Our senior citizen mare, Miss Pepper has been off her feed for a few days. She’s lost weight and we’ve worried because our skinny girl doesn’t have any weight to lose.

She’s eager enough to come out with Bud and nose into her grain pan. And she’ll eat about half of her allotment of feed before wandering away.

Most days we’ve been able to redirect her for a few more mouthfuls. But like I said, we were concerned. We had the big C- word in the back of our minds – colic.

Our vet suggested a dose of Banomine, a non-steroidal anti-inflammatory drug for horses, and to watch her carefully. She also said to start blanketing Miss P. sooner rather than later.

It will mean two trips to the pasture: one to put the blanket on and another the next morning to remove it for these warm fall days. We had a cold snap last week accompanied by freezing rain and Pepper may have gotten chilled.

“You know, old horses are not easy keepers.”

Those words have been ringing in my head ever since our vet offered them.

I like to think of myself as an easy keeper – not one of those high-maintenance women that people talk about. Yep, low maintenance for me all the way.

I remember reading an article years ago in a popular woman’s magazine that divided people into two categories: ferns (needing special care, perfect growing conditions and lots of tending, or cacti (needing very little care in order to grow and thrive.) No fussing for a cactus.

At the time I placed myself in the cactus category, with equal doses of pride and smugness. I liked being low-maintenance, but it came with a down side.

It’s taken me years to learn to put a stop to my day, to spend money on myself, to say “no” when I needed to, to learn that receiving is as honorable as giving. A cactus is beautiful but prickly, and has a pretty shallow root system.

The older I get, I find I want deeper roots that will sustain me even in times of drought. I’ve learned that it is important to ask for what I want, to set boundaries, to say “no.”
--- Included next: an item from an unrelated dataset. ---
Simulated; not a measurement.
{"material": "GaN with In on 33.3% of the cation sites, as a (0001) film at +2% biaxial strain", "series": ["GaN with 16 X on cation sites, in a cell of 48 formula units, as a film at +2% strain: the element X changes", "GaN with n In on cation sites, in a cell of 48 formula units, as a film at +2% strain: the number n changes", "GaN with 16 In on cation sites, in a cell of 48 formula units, as a film: the strain changes"], "method": "Plane-wave PAW DFT in our DFT code, with static nuclei, in a neutral periodic cell of 48 formula units, Ga32In16N48. Structures were searched with the learned potential PET-MAD, which also proposed the steps, and relaxed on r²SCAN+rVV10's forces at the k-point (¼, ¼, ¼). Values in r²SCAN, PBEsol and LDA are each relaxed again in that functional, on its own lattice, and HSE06's are single points on the r²SCAN+rVV10 structures. Energies, gaps and charges are taken on four k-points that include Γ, after a search for lower electronic states, which also tries spin in the main method, and in the others if the gap is narrow. A gap is between the last filled and the first empty level there, a defect's included. The smooth cutoff is centred at 570 eV, or 510 eV in HSE06. The film is a bulk cell with no surfaces, whose plane is held at this strain from the same composition's stress-free wurtzite phase (positive is tensile). Its height is free. The cations are in one fixed quasi-random arrangement. Coordinations are Hoppe's effective ones, with their weighted bond lengths. The dopants' and vacancies' sites aren't searched again in the reversed state, so it can differ in energy. Uniform reversal is a climbing elastic band on which the columns of atoms along c are held in step. The atoms are otherwise free. A barrier is its top over the starting state. That top wasn't tested for a second unstable direction, so a lower way may lie beside it. The polarisation is half the charge that a reversal moves along c, by Berry phases. Those phases, and the images' and the reversed state's energies, are at (¼, ¼, ¼). The steepest slope is the field along c at which the band's own path would run downhill throughout. Nothing is relaxed in a field, so it only estimates the intrinsic coercive field. Real films switch by nuclei and moving walls, at lower fields. The free path holds no atoms, and its barrier depends on the cell's size. It was searched with PET-MAD, on which its way between the saddles rests. The other methods have only the saddle that is highest in the main one.", "known_errors": ["The checks against measurements give mean differences, for r²SCAN+rVV10 unless another method is named. Our marks were set beforehand. A value's is in brackets, and changes between compositions or stresses have to be within 50% of their size, with 80% going the right way.", "The polarisation, against the remanent one of AlScN, AlBN, AlYN, AlGdN, GaScN and ZnMgO films: 7% off on 15 values (mark 10%); the changes are 37% off; 6 of 6 go the right way. This met our marks.", "The steepest slope of a uniform reversal's energy against its polarisation, in stress-free cells, against alloy films' coercive fields: 4.0 times as large on 9 values (mark 50%). This missed our marks. In clamped AlScN it's 6 times. Films switch by nuclei and moving walls.", "That slope's relative changes, against those of coercive fields: the changes are 39% off; 12 of 14 go the right way. This met our marks.", "Barriers have no measured values. Other dopants weren't checked, nor the effects of vacancies.", "VASP's r²SCAN+rVV10 differs by 1% on 6 barriers (of 228 meV per formula unit on average).", "In undoped crystals, on 24 barriers (of 409 meV per formula unit on average), the differences from the RPA are 3% for r²SCAN+rVV10, 4% for r²SCAN, 8% for PBEsol, 4% for LDA and 2% for HSE06.", "In 48 random cases, a repeat from another seed changed the uniform barriers by 0.2% on average, and 14 meV per formula unit at most. The free path is searched twice, the second time harder, and the lower sound one is kept. In those repeats, which had one search each and their own starting states, its barriers differed by 5.7% on average, and 15 meV per formula unit at most, so a lower path may remain.", "Our DFT code warns that the Berry phases' mesh is coarse, but 2×2×4 k-points changed 7 polarisations by 0.2% at most.", "Another quasi-random arrangement of the dopants changed 12 uniform barriers by 4% on average, and 19 meV per formula unit at most."], "starting_state": {"r²SCAN+rVV10": {"a_A": 3.361, "c_A": 5.283, "c_over_a": 1.572, "mean_u": 0.3835, "least_and_most_buckling_of_a_column_A": [0.47, 0.71], "volume_per_cation_site_A3": 25.85, "by_element": {"Ga": {"coordination": 4.0, "bond_A": 1.979, "bader_charge_e": 1.65}, "In": {"coordination": 4.0, "bond_A": 2.15, "bader_charge_e": 1.56}, "N": {"coordination": 3.8, "bond_A": 2.019, "bader_charge_e": -1.62}}, "mean_stress_in_the_plane_GPa": 6.9}, "gap_eV": {"r²SCAN+rVV10": 1.17, "HSE06": 1.97}}, "uniform_reversal": {"by the layered hexagonal structure": {"motion": "Each buckled layer flattens, and buckles the other way.", "barrier_meV_per_formula_unit": {"r²SCAN+rVV10": 424.5, "r²SCAN": 423.2, "PBEsol": 409.1, "LDA": 428.5, "HSE06": 433.0}, "polarisation_uC_per_cm2": {"r²SCAN+rVV10": 116.2, "r²SCAN": 115.8, "PBEsol": 116.3, "LDA": 118.6}, "steepest_slope_as_a_field_there_and_back_MV_per_cm": {"r²SCAN+rVV10": [33.5, 33.9], "r²SCAN": [33.7, 34.1], "PBEsol": [32.3, 32.7], "LDA": [34.0, 34.4]}, "reversed_state's_energy_meV_per_formula_unit": {"r²SCAN+rVV10": 0.2, "r²SCAN": 0.2, "PBEsol": 0.2, "LDA": 0.2}, "r²SCAN+rVV10": {"anions'_mean_travel_against_the_cations_A": 1.231, "effective_charge_of_an_anion_over_that_travel_e": -3.04, "images": {"charge_switched_uC_per_cm2": [0.0, 3.1, 10.1, 24.7, 48.5, 80.6, 116.6, 153.1, 185.8, 209.3, 223.2, 229.5, 232.3], "energy_meV_per_formula_unit": [0.0, 6.0, 30.4, 94.9, 222.8, 366.0, 425.8, 364.4, 215.9, 88.8, 27.7, 5.7, 0.2], "largest_force_left_eV_per_A": 0.03}}, "top": {"r²SCAN+rVV10": {"a_A": 3.361, "c_A": 5.027, "c_over_a": 1.495, "mean_u": 0.5004, "least_and_most_buckling_of_a_column_A": [-0.01, 0.0], "volume_per_cation_site_A3": 24.59, "by_element": {"Ga": {"coordination": 3.3, "bond_A": 1.899, "bader_charge_e": 1.68}, "In": {"coordination": 3.8, "bond_A": 2.111, "bader_charge_e": 1.63}, "N": {"coordination": 3.1, "bond_A": 1.941, "bader_charge_e": -1.66}}, "mean_stress_in_the_plane_GPa": -8.2}, "gap_eV": {"r²SCAN+rVV10": 1.38, "HSE06": 2.17}}}}, "lowest_free_path_found": {"search": "PET-MAD relaxed 10 paths, towards 1 reversed state. The one that was kept, by its r²SCAN+rVV10 top, began as the route by the layered hexagonal structure, taken by single columns. It has 20 high summits in PET-MAD, of which r²SCAN+rVV10 refined 1.", "barrier_meV_per_formula_unit": {"r²SCAN+rVV10": 100.8, "r²SCAN": 94.5, "PBEsol": 93.7, "LDA": 100.6, "HSE06": 92.0}, "r²SCAN+rVV10": {"barrier_eV_per_cell": 4.84, "barrier_over_the_lowest_uniform_one": 0.24, "columns_at_the_top": {"under a fifth of the way": 10, "on their way": 1, "over four fifths of the way": 13}}, "top": {"r²SCAN+rVV10": {"a_A": 3.361, "c_A": 5.382, "c_over_a": 1.601, "mean_u": 0.5145, "least_and_most_buckling_of_a_column_A": [-0.76, 0.72], "volume_per_cation_site_A3": 26.33, "by_element": {"Ga": {"coordination": 3.9, "bond_A": 1.97, "bader_charge_e": 1.65}, "In": {"coordination": 4.0, "bond_A": 2.146, "bader_charge_e": 1.57}, "N": {"coordination": 3.8, "bond_A": 2.011, "bader_charge_e": -1.62}}, "mean_stress_in_the_plane_GPa": 5.5}, "gap_eV": {"r²SCAN+rVV10": 1.05, "HSE06": 1.85}}}, "changes": {"from": "GaN with In on 33.3% of the cation sites, as a (0001) film at 0% biaxial strain", "the barrier to uniform reversal by the layered hexagonal structure, in meV per formula unit": {"r²SCAN+rVV10": -95.4, "r²SCAN": -86.1, "PBEsol": -88.8, "LDA": -95.9, "HSE06": -87.0, "methods_agree_on_the_sign": "yes"}, "the barrier on the lowest free path found, in meV per formula unit": {"r²SCAN+rVV10": -8.8, "r²SCAN": -8.4, "PBEsol": -8.8, "LDA": -9.5, "HSE06": -9.2, "methods_agree_on_the_sign": "yes"}, "the polarisation that reverses by the layered hexagonal structure, in μC/cm²": {"r²SCAN+rVV10": -7.8, "r²SCAN": -7.5, "PBEsol": -7.6, "LDA": -7.9, "methods_agree_on_the_sign": "yes"}}, "r²SCAN+rVV10_structure_at_the_top_by_the_layered_hexagonal_structure": {"cell_A": [[10.084, 0.0, 0.0], [0.0, 11.644, 0.0], [0.0, 0.0, 10.053]], "fractional_positions": {"Ga": "0.0006 0.0150 0.9786; 0.1621 0.2487 0.9672; 0.9996 0.1617 0.2407; 0.9927 0.0022 0.4628; 0.1610 0.2495 0.4743; 0.9934 0.1677 0.7006; 0.1555 0.4137 0.7139; 0.9981 0.6757 0.2139; 0.1607 0.9240 0.2256; 0.9904 0.4987 0.4730; 0.9930 0.6655 0.7207; 0.1586 0.9212 0.7179; 0.3339 0.1660 0.2237; 0.5001 0.4073 0.2259; 0.5083 0.2470 0.4772; 0.3335 0.4981 0.9692; 0.5025 0.7404 0.9598; 0.5030 0.9241 0.2239; 0.5108 0.7515 0.4800; 0.5080 0.9123 0.7154; 0.8363 0.2481 0.9796; 0.6676 0.1625 0.2276; 0.6733 0.9991 0.4777; 0.8297 0.2478 0.4639; 0.6770 0.1632 0.7226; 0.8344 0.4129 0.7142; 0.6646 0.4994 0.9745; 0.8335 0.9217 0.2209; 0.6714 0.4999 0.4689; 0.8311 0.7515 0.4793; 0.6768 0.6676 0.7170; 0.8398 0.9209 0.7185", "In": "0.1631 0.4109 0.2236; 0.9982 0.4917 0.9634; 0.1657 0.7569 0.9696; 0.1571 0.7522 0.4688; 0.3351 0.9964 0.9703; 0.5028 0.2546 0.9718; 0.3383 0.0015 0.4710; 0.3298 0.1658 0.7197; 0.5076 0.4183 0.7187; 0.3359 0.6688 0.2242; 0.3340 0.4931 0.4714; 0.3307 0.6696 0.7158; 0.6676 0.9991 0.9667; 0.8315 0.4134 0.2248; 0.8310 0.7547 0.9630; 0.6678 0.6701 0.2252", "N": "0.9919 0.0030 0.2286; 0.1656 0.2320 0.2356; 0.9954 0.1657 0.4760; 0.1470 0.4123 0.4578; 0.0024 0.0054 0.7132; 0.1502 0.2545 0.7068; 0.9990 0.1751 0.9657; 0.1799 0.4081 0.9808; 0.9973 0.5180 0.2139; 0.1560 0.7569 0.2224; 0.9836 0.6581 0.4990; 0.1547 0.9280 0.4382; 0.9961 0.4958 0.7239; 0.1515 0.7611 0.7162; 0.0000 0.6634 0.9366; 0.1523 0.9295 0.0057; 0.3395 0.0028 0.2244; 0.4985 0.2455 0.2191; 0.3357 0.1827 0.4820; 0.5174 0.4080 0.4859; 0.3306 0.9832 0.7173; 0.5177 0.2393 0.7292; 0.3219 0.1721 0.9617; 0.4993 0.4311 0.9580; 0.3456 0.4916 0.2316; 0.5003 0.7692 0.2246; 0.3455 0.6747 0.4732; 0.5168 0.9133 0.4977; 0.3164 0.4908 0.7096; 0.5169 0.7473 0.7155; 0.3402 0.6599 0.9671; 0.5019 0.8991 0.9421; 0.6675 0.9976 0.2237; 0.8365 0.2368 0.2392; 0.6662 0.1612 0.4520; 0.8317 0.4133 0.4664; 0.6733 0.0024 0.7211; 0.8312 0.2501 0.7047; 0.6790 0.1714 0.9983; 0.8171 0.4072 0.9728; 0.6517 0.4934 0.2304; 0.8451 0.7619 0.2236; 0.6707 0.6654 0.4615; 0.8344 0.9157 0.4830; 0.6860 0.5088 0.7132; 0.8316 0.7564 0.7195; 0.6599 0.6590 0.9808; 0.8508 0.9281 0.9569"}}, "run_times": ["one route's r²SCAN+rVV10 relaxations and elastic bands in our DFT code, with starts and steps from PET-MAD (96 atoms): 608 s on 8 vCPUs (AMD EPYC).", "a search for paths with PET-MAD, and its r²SCAN+rVV10 saddles in our DFT code, 2 runs (96 atoms): 2,019 to 4,935 s each on 16 vCPUs (AMD EPYC).", "r²SCAN+rVV10 single points in our DFT code, with a search for lower electronic states and Bader charges (96 atoms): 288 s on 8 vCPUs (AMD EPYC).", "the phases, bands and saddle relaxed again in r²SCAN, in our DFT code, with steps from PET-MAD (96 atoms): 540 s on 8 vCPUs (AMD EPYC).", "r²SCAN single points in our DFT code, with a search for lower electronic states (96 atoms): 196 s on 8 vCPUs (Intel Xeon).", "the phases, bands and saddle relaxed again in PBEsol, in our DFT code, with steps from PET-MAD (96 atoms): 442 s on 8 vCPUs (Intel Xeon).", "PBEsol single points in our DFT code, with a search for lower electronic states (96 atoms): 265 s on 8 vCPUs (Intel Xeon).", "the phases, bands and saddle relaxed again in LDA, in our DFT code, with steps from PET-MAD (96 atoms): 447 s on 8 vCPUs (Intel Xeon).", "LDA single points in our DFT code, with a search for lower electronic states (96 atoms): 155 s on 8 vCPUs (Intel Xeon).", "HSE06 single points in our DFT code, with a search for lower electronic states (96 atoms): 3,778 s on 16 vCPUs (Intel Xeon).", "r²SCAN+rVV10 single points in our DFT code, with a search for lower electronic states and Berry phases (96 atoms): 179 s on 8 vCPUs (Intel Xeon).", "r²SCAN single points in our DFT code, with a search for lower electronic states and Berry phases (96 atoms): 217 s on 8 vCPUs (Intel Xeon).", "PBEsol single points in our DFT code, with a search for lower electronic states and Berry phases (96 atoms): 305 s on 8 vCPUs (Intel Xeon).", "LDA single points in our DFT code, with a search for lower electronic states and Berry phases (96 atoms): 134 s on 8 vCPUs (Intel Xeon)."]}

And as for being not such an easy-keeper, like Pepper, I need extra attention. My body doesn’t work like it did when I was twenty, or even forty. I have aches and pains I never imagined when I was younger. I have to watch what I eat, move my body more, get enough sleep and build rest times into my work schedule. That’s just how it is these days. If that shifts me over to the “fern category,” then so be it.

Come to think of it, I had a gorgeous Boston fern on my deck all summer long. It was hands down the easiest-to-care-for-plant in my garden.

As for Miss P. the Banomine seemed to work. She trotted over to us last night when we went out to feed, and ate every morsel of grain in her pan.


I’ll gladly make the extra trips to keep her warm at night. She’s given me so much, I’m happy to return the favor.


So where do you fall on the easy-keeper continuum? How has it changed as you’ve aged?